By Cyril Tuohy
Using more finely tuned approaches to customer segmentation remains an untapped opportunity for many advisors, new research shows.
A survey of 391 advisors has found that only 14 percent of respondents segment their clients based on personal attributes, and only 2 percent segment on the basis of clients’ investment goals.
“These statistics demonstrate that advisors frequently segment by what is important to them, not their clients,” John Anderson, head of SEI Practice Management Solutions with the SEI Advisor Network, said in a news release.
Despite the existence of more finely tuned segmentation buckets, 32 percent of advisors segment their clients based on investible assets, and 19 percent segment their clients on the basis of the amount of revenue a client generates for the advisory, the SEI study found.
The SEI survey, published this month, also found that advisors want to narrow their focus. The survey found 37 percent of advisors have a general idea of the audience they want to target, and 30 percent have a specific idea of the people they want to target.
Assets under management and revenue are only two of the most popular buckets by which to segment clients. Clients can also be grouped on the basis of influence, referral activity and the amount of time required to service a client.
In a separate study released earlier this year by the Financial Planning Association’s Research & Practice Institute, 71 percent of the 411 advisors polled said they segment their clients.

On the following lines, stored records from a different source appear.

compound; space group; method; remark; result
a-Hf₀.₈Nb₀.₂O₂.₁ on a 1L-MoSe₂ substrate; -; ML-r2SCAN with hybrid band edges; "a learned potential made the glass; this method failed a lab check"; conduction band offset (Hf₀.₈Nb₀.₂O₂.₁ relative to MoSe₂) 1.14 eV
Ga₉Tl₃Al₄AsP₁₇; R3̄, #148; ML-r2SCAN meta-GGA; -; high-frequency dielectric constant ε_∞ (r2SCAN) 11.7
TaSr₂N₃; C2/c, #15; ML-r2SCAN meta-GGA; without LO-TO splitting; ω_max(Γ) 923 cm^-1
H-terminated diamond (001) contacted by Hf₂Si; -; ML-r2SCAN with HSE06 band edges; this method failed a lab check; electron barrier height 4.75 eV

Learned estimates of DFT results for materials that may not exist (not first-principles results).

compound, theory, interface energy [J m⁻²]
Hf on O-terminated diamond(100), ML-DFT (r2SCAN), -6.2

Of that group, 44 percent update segmentation ratings on a consistent schedule, the survey found.
Segmentation strategies allow advisors to tier services with the goal of generating more revenue per client.

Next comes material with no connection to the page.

compound; theory; remark; n-type Schottky barrier height [eV]
monolayer TiS3 on Rh(100); ML-r2SCAN+rVV10 with HSE06 band edges; this method failed a lab check; 0.12
1L-ZrSe2/W(111); ML-r2SCAN+rVV10 with HSE06 band edges; this method failed a lab check; 0.34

The Financial Planning Association survey found that 82 percent of advisors who segment their clients also tier their service levels.

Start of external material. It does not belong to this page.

Learned estimates of DFT results (not simulated directly)

| Formula | Space group | Theory | Conduction spin splitting coefficient α [eV Å] |
|---|---|---|---|
| C8H3NOS2 | P21/c | ML-r2SCAN + spin-orbit coupling | 0.0000 |
| Na2HfBr4Cl2 | C2/m | ML-r2SCAN + spin-orbit coupling | 0.0000 |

Advisors who segment and tier their services have face-to-face meetings, on average, 2.9 times a year with top clients, 1.6 times a year with mid-level clients and only 0.7 times a year with low-priority clients, the Research & Practice Institute found.
These advisors also held other forms of client reviews, turning to telephone and Web-based channels, for example, an average of five times a year with top clients, 4.4 times a year with average clients, and 1.6 times a year with low-priority clients, the Research & Practice Institute survey found.
By contrast, advisors who do not segment or tier their services have face-to-face meetings twice a year on average.
Advisors who don’t segment use other forms of review with clients three times a year, on average, the RPI survey found.